Last week, J.C. Bradbury posted a response to my previous posts on his aging study.

Before I reply, I should say that I found a small error in my attempt to reproduce Bradbury’s regression. The conclusions are unaffected. Details are in small print below, if you're interested. If not, skip on by.

As it turns out, when I was computing the hitters age to include in the regression, I accidentally switched the month and year. (Apparently, that wasn’t a problem when the reverse date was invalid – Visual Basic was smart enough to figure out that when I said 20/5 instead of 5/20, I meant the 20th day of May and not the 5th day of Schmidtember. But when the reverse date was valid – 2/3 instead of 3/2 -- it used the incorrect date.)

That means that some ages were wrong, and some seasons from 24-year-olds were left out of my study. I reran a corrected regression, and the results were very, very similar – all three peak ages I’ve recalculated so far were within .08 years of the original. So the conclusions still hold. If you’re interested in the (slightly) revised numbers, let me know and I’ll post them when I’m done rerunning everything.

Okay, now to Bradbury’s criticisms. I’ll concentrate on the most important ones, since a lot of this stuff has been discussed already.

----

First, there’s one point on which I agree with Bradbury’s critique. He writes,

" … the model, as he defines it, is impossible to estimate. He cannot have done what he claims to have done. Including the mean career performance and player dummies creates linear dependence as a player’s career performance does not change over time, which means separate coefficients cannot be calculated for both the dummies and career performance. … Something is going on here, but I’m not sure what it is."
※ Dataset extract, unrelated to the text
Calculated properties

We ran DFT (PBEsol) on LiZrIrSn (F-43m) and found that its volume is 16.5 Å³ per atom.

He’s right: having both the player dummies and the career mean causes collinearity, which I eliminated by getting rid of one of the player dummies. I agree with him that the results aren’t meaningful this way. I should have eliminated the mean and gone with the dummies alone.

In any case, it doesn’t matter much: the results are similar with and without the dummies. The reason I used the dummies is that it made the results make more sense, and more consistent with what Bradbury found. It turns out that without the dummies, some of the aging curves were very, very flat. By including the dummies, the curves were closer to what Bradbury found.

In retrospect, the reason the curves make more sense with the larger model is that the dummies have the effect of eliminating any observation of only one season (since the dummy will come out to have that player match whatever curve best fits the other, more-than-one-season, players).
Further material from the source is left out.